God was determined to win back the world at any cost, using kings, prophets and a small nation to bless the entire world. He entered humanity as Jesus Christ to reclaim it from Satan. Though it seemed Satan had won when Jesus was crucified, the resurrection proved Jesus the victor. Since Easter, Satan tries to hold onto a planet Jesus has reclaimed, but Jesus has planted light in the darkness, promising better days.
We who believe are eagerly waiting for the same Son who appeared in Bethlehem to one day return personally and visibly to this earth. When He does come at last, He will trample Satan under his feet, judge the workers of iniquity, set everything right that is currently wrong, and reign from His Father’s David’s throne in Jerusalem. That day has not yet appeared, but the signs of time tell us that it is not so far off in the distant future.

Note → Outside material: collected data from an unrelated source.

{"+1": -2.68}}, "rev-vdW-DF2": {"program": "VASP, shifted towards our DFT code", "charge": 1, "energy_eV": -2.43}, "agreement": {"on_the_sign": "they agree", "spread_eV": 0.95, "spread_as_percent_of_the_mean_size": 42}}, "explaining_quantities": {"about": "These are for the first supercell, and the charges that came out stable, except those whose energy is only an estimate. Each functional relaxes from the last one's structure, and stops once it's predicted to gain under 8 meV more, so distances may be a few hundredths of an Å off its own minimum, or still the last one's. One k-point can split bonds that should be equal, by as much as 6% for a soft centre in a narrow gap, and so a splitting of that size doesn't show a real distortion. A guest's move off its site may be false too. Of 364 states in cubic crystals that ended on their sites in r²SCAN in two other supercells, one with four k-points, 33 lie over 0.1 Å off in a cell like this one, and three by 0.3 to 0.9 Å. Orbitals are Kohn–Sham ones at the supercell's one k-point, which misses the band edges, and count from that functional's own valence-band top with no correction for the cell's charge, so they aren't transition levels. The nearest atoms needn't all be bonded.", "host_band_edges_on_r²SCAN's_structure_with_the_mean_potentials_aligned": {"r²SCAN": {"valence_band_top_eV": 0.0, "conduction_band_bottom_eV": 0.79}, "HSE06": {"valence_band_top_eV": -0.82, "conduction_band_bottom_eV": 1.21}}, "host_static_permittivity_in_r²SCAN_principal_values": [9.2, 9.2, 9.2], "r²SCAN": {"moments_and_shares": "within VASP's atomic spheres", "nearest_atoms_of_the_replaced_atom_Å": {"O": [1.84, 1.84]}, "by_charge": {"+1": {"nearest_atoms_Å": {"O": [2.48, 2.48, 2.73, 2.81]}, "guest_off_its_site_Å": 0.66, "largest_move_of_a_host_atom_Å": 0.8, "the_cell's_moment_μB": 0, "highest_filled_orbital": {"eV": -0.17, "percent_on_the_guest": 0}, "lowest_empty_orbital": {"eV": 1.1, "percent_on_the_guest": 0}}}}, "HSE06": {"moments_and_shares": "Hirshfeld's and Voronoi's, in our DFT code", "nearest_atoms_of_the_replaced_atom_Å": {"O": [1.84, 1.84]}, "by_charge": {"+1": {"nearest_atoms_Å": {"O": [2.46, 2.47, 2.74, 2.87], "Cu": [3.03, 3.04, 3.07]}, "guest_off_its_site_Å": 0.72, "largest_move_of_a_host_atom_Å": 0.7, "the_cell's_moment_μB": 0, "highest_filled_orbital": {"eV": -0.15, "percent_on_the_guest": 0}, "lowest_empty_orbital": {"eV": 2.32, "percent_on_the_guest": 2}}}}, "DD-RSH-CAM": {"moments_and_shares": "Hirshfeld's and Voronoi's, in our DFT code", "nearest_atoms_of_the_replaced_atom_Å": {"O": [1.84, 1.84]}, "by_charge": {"+1": {"nearest_atoms_Å": {"O": [2.44, 2.46, 2.72, 2.86], "Cu": [3.0, 3.02]}, "guest_off_its_site_Å": 0.75, "largest_move_of_a_host_atom_Å": 0.71, "the_cell's_moment_μB": 0, "highest_filled_orbital": {"eV": -0.09, "percent_on_the_guest": 0}, "lowest_empty_orbital": {"eV": 2.72, "percent_on_the_guest": 2}}}}}, "structure": {"host": {"relaxed_in": "r²SCAN", "relaxed_by": "our DFT code", "origin_choice": 2, "cell": {"a": 4.247}, "sites": [["Cu", "4b", 0, 0, 0], ["O", "2a", 0.25, 0.25, 0.25]], "starting_structure": "a measured one from the Crystallography Open Database"}, "defect_in_r²SCAN": {"supercell_vectors_Å": [[0.0, -4.247, -8.493], [-8.493, 0.0, 4.247], [-4.247, 8.493, 0.0]], "the_16_nearest_atoms_from_the_guest_by_charge_Å": {"+1": [["O", 1.94, 0.95, 1.2], ["O", -0.73, -1.75, -1.6], ["O", -2.52, 0.64, 0.84], ["O", -0.48, 2.54, -1.09], ["Cu", 0.87, 2.0, 2.26], ["Cu", -2.07, -0.42, 2.36], ["Cu", -2.2, 2.26, -0.2], ["Cu", 0.57, 1.96, -2.53], ["Cu", -1.8, -0.69, -2.63], ["O", -0.51, -1.31, 2.98], ["Cu", -1.76, -2.75, -0.46], ["Cu", 0.48, -2.59, 2.12], ["Cu", 2.89, 1.88, -0.04], ["Cu", 2.87, -0.3, 2.13], ["Cu", 2.66, -0.45, -2.38], ["Cu", 2.62, -2.58, -0.14]]}}}, "notes": {"on all the methods": ["Charges from +1 to −1 were calculated, in a supercell of 54 atoms whose images lie 9.5 Å apart. There, at one mean-value k-point, away from Γ, VASP relaxed 22 defect structures with PBEsol, and then, with r²SCAN, the best at each charge that the defect held. A relaxation stops, often at its first step in the second functional, once it is predicted to gain under 4 meV more in the first or 8 meV in the second, and that gain is counted. One that runs out of steps may have up to 50 meV left. The size correction (after Kumagai and Oba) uses a static permittivity of 9.2. Of the structures in PBEsol, 12 began from random distortions, at a charge of +1. Where PBEsol left other forms near the best there, the lowest few were relaxed in r²SCAN too. That stage found no clearly lower state that is counted. Since the first supercell's size can decide between close structures, one more of them, at a charge of +1, was relaxed in r²SCAN in a larger one too. No clearly lower state came of that.", "At a charge of −1 the extra electrons spread widely from each of the search's usual starting structures that settled in PBEsol, whose conduction band lies too low. So three distorted starting structures were relaxed again at a k-point where that band lies 0.52 eV higher. None gave a settled structure with those electrons localised in the gap. A DX centre isn't ruled out.", "Only the nearest neighbours are listed, so longer bonds may be left out.", "Every value leaves out spin–orbit coupling, which in r²SCAN narrows the host's gap by 0.09 eV (11%).", "The host was relaxed with its symmetry kept. On a coarser k-mesh that both codes took, VASP's gap with the supercell's PAW files differs from our DFT code's in HSE06 by +0.007 eV (+0.4%), and in DD-RSH-CAM by +0.018 eV (+0.8%).", "DD-RSH-CAM's share of exact exchange comes from the electronic permittivity in r²SCAN, and wasn't made self-consistent. Fitted to the screening in the random-phase approximation on r²SCAN's bands, its inverse range is 1.37 Å⁻¹.", "The search can still miss a lower structure. In 91 settled defects of a random sample, twelve further random starting structures at each charge that they held lowered the least energy at some Fermi level by over 0.1 eV in 11, in r²SCAN's first supercell. The median of those falls was 0.4 eV (17% of the gap), and the largest 1.9 eV. One of them proved to be only scatter in the size correction, and at least one more didn't hold in the larger supercell. Counting unstable charges too, 27 of 424 states fell by over 0.1 eV. This record's values include no such further search.", "To scale any error here, 0.1 eV is 4.9% of this crystal's gap in HSE06. The tests and other runs of ours that the methods' notes cite mostly used earlier builds of the programs."], "on r²SCAN": ["Aligned by the mean electrostatic potential, HSE06's valence-band top lies 0.82 eV below r²SCAN's, and its conduction-band bottom 0.42 eV above r²SCAN's, whose gap is 0.79 eV with the supercell's settings. Unless it is said below, a deep level stays put while those edges move, so its depth changes by that edge's shift.", "With r²SCAN, VASP also relaxed the states that are stable or nearly so in a larger supercell, of 120 atoms whose images lie 12.7 Å apart, and corrected them likewise. That changed their energies by −0.07 eV at +1. The results include those changes, while the structures are the first cell's. Any other charge takes the change of the nearest one that was repeated. Counting from the valence-band top, the first cell alone gave (+1/0) shallow, about 0.15 eV from the conduction-band bottom by a hydrogen-like model.", "The level (+1/0) is shallow: no deeper state of its electron was found by a search that began in PBEsol, and a hydrogen-like model with a calculated band mass of 0.92 free-electron masses binds it by roughly 0.15 eV.", "At a charge of +1, it has 4 O at 2.48 to 2.81 Å, where Cu had 2 O at 1.84 Å, and lies 0.7 Å off the site, and 2 Cu atoms have moved 0.6 to 0.8 Å away from the defect's site.", "These energies put the crystal 34 meV per atom above its competing phases of other formulas, so it is taken as level with them, which narrows the chemical potentials' range or fixes them.", "O₂ is taken as no richer than at 1000 K and 1 bar, and all else is at 0 K.", "The supercell's shape and volume were held, and the strain around this Ba reaches its images, so the formation energies may be too high or too low.", "The chemical potentials rest on energies at 0 K in r²SCAN, by our DFT code, of the elements, the host and any competing phases, each relaxed within its symmetry and searched for lower magnetic states in small cells. Those phases were picked from lists of known and predicted crystals by earlier calculations and learned potentials' estimates, so one may have been missed. Unmeasured cells that seem to be only the host with a little of the guest weren't counted."], "on HSE06": ["Our DFT code then relaxed the perfect cell and two of the defect's structures in HSE06, on the same lattice. The perfect cell's atoms moved by up to 0.01 Å, which gained 0.01 eV, and the defect's structures were given the same moves beforehand. The valence-band top is the perfect cell's highest level, moved by HSE06's step from its k-point to the true top, and the gap of 2.0 eV is HSE06's by our DFT code.", "At each structure's end our DFT code searched for a lower electronic state, with the net spin free. The atoms were held in that search, so it can miss a state that is lower only once they have moved. For the states that count it found none more than 0.03 eV lower.", "With r²SCAN, VASP also relaxed the states that are stable or nearly so in a larger supercell, of 120 atoms whose images lie 12.7 Å apart, and corrected them likewise. That changed their energies by −0.07 eV at +1. HSE06 wasn't run in that cell, and its energies at those charges are given the same changes. Any other charge takes the change of the nearest one that was repeated.", "As the Fermi level rises through the gap, the defect's charge goes from +1 to 0. (+1/0) is shallow: no deeper state of its electron was found, and a hydrogen-like model with a calculated band mass of 0.92 free-electron masses binds it by roughly 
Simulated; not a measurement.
{"material": "amorphous Ge₄₄Sb₁₉Se₃₇", "nominal_atomic_percent": {"Ge": 44.0, "Sb": 19.0, "Se": 37.0}, "how_its_cells_were_made": "A learned potential (a NEP) cooled 6 melts of about 100 atoms (starting temperature 1200 K) at 0.7 K/ps, under 0.3 GPa, and another, PET-MAD, annealed them. VASP, in r²SCAN+rVV10 without spin, then relaxed each glass's atoms and volume at 0 K. The melts were cooled under a load, which was chosen to bring six trial glasses near their measured densities. So fast a quench leaves more disorder than a real glass has, and the composition may really crystallise or unmix.", "cell": "Number 1 of 6. One cell's values scatter about the glass's.", "atoms_in_the_cell": {"Ge": 43, "Sb": 18, "Se": 36}, "structure": {"method": "A learned potential's quench, last relaxed in r²SCAN+rVV10 by our DFT code.", "cubic_cell_side_angstrom": 13.685, "positions_angstrom": {"Ge": [[12.58, 12.77, 3.91], [2.24, 7.27, 1.3], [1.68, 13.01, 10.42], [11.69, 3.36, 6.67], [9.94, 3.29, 4.92], [7.65, 0.61, 6.46], [5.24, 3.91, 12.26], [6.29, 9.77, 8.8], [11.22, 8.16, 0.91], [9.13, 1.89, 9.57], [5.11, 0.77, 9.15], [4.74, 10.34, 2.83], [1.49, 5.87, 6.62], [6.85, 6.27, 3.87], [13.13, 13.59, 11.71], [5.75, 13.64, 4.88], [9.77, 11.57, 7.12], [11.47, 1.9, 8.65], [12.13, 8.66, 5.28], [2.48, 0.41, 2.5], [3.16, 10.68, 12.8], [6.97, 2.92, 2.61], [7.47, 0.16, 8.85], [11.23, 6.08, 2.37], [5.01, 1.52, 11.5], [10.09, 13.05, 3.75], [0.21, 3.77, 3.74], [2.31, 6.43, 9.08], [8.51, 11.34, 4.93], [0.01, 0.26, 1.98], [7.9, 3.02, 6.21], [6.03, 7.22, 0.29], [13.24, 12.69, 6.37], [12.11, 2.19, 12.21], [13.04, 2.68, 1.7], [9.04, 8.95, 11.15], [8.19, 11.48, 9.09], [5.26, 6.94, 7.51], [13.28, 0.07, 8.73], [10.85, 10.21, 2.19], [2.92, 2.73, 1.7], [5.05, 3.75, 1.07], [3.13, 8.86, 5.68]], "Sb": [[10.75, 5.89, 11.18], [2.88, 5.16, 11.45], [5.74, 11.02, 5.28], [5.78, 4.85, 9.09], [2.29, 12.06, 6.08], [13.5, 6.35, 12.02], [2.56, 1.06, 12.24], [3.16, 0.92, 5.13], [6.71, 11.8, 13.3], [4.12, 12.36, 1.14], [4.09, 2.86, 7.87], [11.36, 4.28, 0.33], [3.63, 12.23, 8.66], [8.55, 4.35, 8.43], [1.97, 2.84, 9.98], [8.6, 3.27, 0.12], [10.28, 7.02, 6.9], [9.53, 5.85, 4.41]], "Se": [[13.46, 12.42, 0.14], [13.18, 8.61, 13.36], [6.78, 0.7, 12.84], [11.79, 12.37, 10.06], [0.85, 8.31, 6.53], [7.55, 4.69, 11.88], [9.87, 12.18, 1.41], [1.42, 10.71, 11.2], [12.02, 10.56, 7.05], [12.32, 5.53, 7.51], [6.94, 8.13, 10.56], [3.46, 8.31, 13.03], [6.37, 0.37, 2.63], [2.69, 9.11, 3.11], [4.47, 6.0, 1.88], [13.04, 10.49, 3.17], [10.14, 1.73, 3.09], [1.15, 3.73, 0.43], [0.06, 2.51, 5.8], [7.08, 8.3, 6.84], [9.05, 11.33, 11.4], [0.43, 7.68, 9.91], [3.8, 8.37, 8.8], [10.85, 8.28, 9.82], [7.85, 5.75, 1.64], [9.77, 1.47, 11.91], [9.26, 7.77, 13.23], [5.09, 11.24, 11.4], [10.22, 0.2, 6.49], [6.56, 9.16, 1.89], [6.07, 3.9, 4.86], [12.36, 3.64, 10.25], [13.32, 6.12, 3.63], [3.88, 6.39, 5.61], [9.53, 9.32, 4.03], [2.59, 3.92, 3.8]]}}, "density": {"method": "The volume that VASP's r²SCAN+rVV10 gave after the learned potential's quench.", "known_error": "It was about 4% under the measured density in 32 chalcogenide glasses and films.", "g_per_cm3": 5.29}, "thermal_conductivity": {"method": "Calculated by the harmonic theory of Allen and Feldman, in r²SCAN+rVV10 without spin, by our plane-wave PAW DFT code. That relaxed the cell's atoms again at its volume, to 0.003 eV/Å, and found its force constants by perturbation theory, at 300 eV and Γ. They were interpolated to 4×4×4 wavevectors. The long-ranged forces of the Born charges are left out in this cell, where the filled and empty levels at that k-point, which may be a defect's, lie within 0.5 eV, and the levels there are smeared by 0.05 eV. A mode's diffusivity sums its couplings to the others by the heat flux, and we gave that sum's delta function a Gaussian's standard deviation of 0.41 meV, which is four spacings of the lower half of the modes. The modes have Bose–Einstein statistics, and the structure is frozen at every temperature. Anharmonicity, the long free paths of sound waves, any electrons' heat and a film's interfaces are left out.", "known_error": "It usually reads low, and it failed its check on changes. For about 35 chalcogenide glasses and films at room temperature, it gave a median of about 0.75 of the measured value, and 0.6 to 1.15 for eight in ten. Most bulk selenides read about 0.7, as did Ge₂Sb₂Te₅, the best-measured film, while one laboratory's films and two Te-rich glasses mostly read high. It followed the changes among bulk Ge–Ga–Se glasses, but among like tellurides it did worse than assuming none. Other temperatures are unchecked, and many such glasses soften or crystallise below 600 K.", "at_300_k_w_per_m_k": 0.212, "along_x_y_and_z_at_300_k_w_per_m_k": [0.202, 0.218, 0.216], "by_temperature_w_per_m_k": {"100 K": 0.191, "150 K": 0.203, "200 K": 0.208, "250 K": 0.211, "300 K": 0.212, "400 K": 0.213, "500 K": 0.214, "600 K": 0.214}}, "run_times": ["r²SCAN+rVV10 relaxation, perturbation theory and Allen–Feldman sums in our DFT code (97 atoms): 852 s on 16 vCPUs (AMD EPYC)."]}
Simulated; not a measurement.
{"formula": "K3YSi2O7", "space_group": "P6_3/mmc", "property": "band gap", "method": {"name": "HSE06, without phonons or spin–orbit coupling, but for the values that name the coupling", "program": "dft"}, "structure": {"cell": {"a": 5.775, "c": 14.102}, "sites": [["K", "2b", 0, 0, 0.25], ["K", "4f", "1/3", "2/3", 0.5882], ["Y", "2a", 0, 0, 0], ["Si", "4f", "1/3", "2/3", 0.133], ["O", "2c", "1/3", "2/3", 0.25], ["O", "12k", 0.1795, 0.359, 0.0965]], "relaxed_in": "r²SCAN", "starting_structure": "a calculated one from the Materials Cloud three-dimensional crystals database, as copied in the data set Massive Atomic Diversity"}, "values": {"band_gap_eV": 5.18, "gap_type": "direct", "valence_top_at": "Γ", "conduction_bottom_at": "Γ", "least_direct_gap_eV": 5.18, "band_gap_with_spin_orbit_eV": 5.18}, "ground_state": {"method": "r²SCAN", "program": "dft", "energy_above_hull_meV_per_atom": 0, "band_gap_eV": 4.17, "magnetic_order": "none"}, "notes_on_the_results": {"notes": ["Spin–orbit coupling doesn't change the gap in r²SCAN on this structure, and so is taken not to change HSE06's."], "on_the_method": {"known_error": "In our tests on crystals other than halides to which it gave 4 to 6 eV, HSE06 missed 14 measured band gaps by 0.4 eV on average, nearly always too narrow, and 28 edges of absorption by as much, either way."}}, "run_times": {"this_property": ["HSE06 single point with band energies (26 atoms, 32 k-points, bands at 2 k-points): 30 s on 16 vCPUs (Intel Xeon).", "r²SCAN+SOC single point with band energies (26 atoms, 32 k-points, with a search for the band edges over many further k-points): 15 s on 16 vCPUs (AMD EPYC).", "Together these used 12 vCPU-minutes.", "Of these, the runs added for a study of the band edges with spin–orbit coupling (methods run: r²SCAN+SOC) used 4.0 vCPU-minutes.", "A calculation may also rest on runs that weren't added for it."]}}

What does all of this have to do with Christmas? Revelation chapter 12 reminds us that this battle began in Bethlehem. Angels proclaimed to the shepherds in that same city that this babe, who would be wrapped in swaddling clothes and lying in a manger, would be the long-awaited Messiah who would bring “peace on earth and goodwill toward men.” But it’s important to realize that peace on earth meant war in heaven. At Bethlehem, God struck a blow on the enemy, and His frontline soldier was not clad in the armor of a 1st-century warrior; He was not embellished in the garments of a king and didn’t have the covering or weaponry of a battle-experienced knight. No, the frontline soldier was a tiny baby boy, born of a virgin, and only given a manger to lie in on His first night on the earth. Yet, in this tiny baby was all the strength of Deity. In those little clenched fists was the same power that framed the worlds. That innocent cry was the same voice that spoke creation into existence. The baby wrapped in rags was also the Alpha and Omega, the Beginning and the End, the First and the Last. He is the Lion of the Tribe of Judah, the King of Kings, and the Lord of Lords. By perception, that Child that Mary laid in a manger looked like any other baby, but understand, that this Child is none other than the undefeated Son of God! God had begun His mission to reclaim the world, and it would happen through a little Boy that Mary and Joseph named Jesus.
We need to remind ourselves this Christmas that the Devil will not have the final word. Though he strikes many painful blows, he will not win, and he cannot win, because this battle belongs to the Lord. Be encouraged, for that sleeping Child in a manger will one day rise to battle, and no one or no nation will be able to stand against Him. If Christmas means anything to us, then let it mean this: God wins in the end!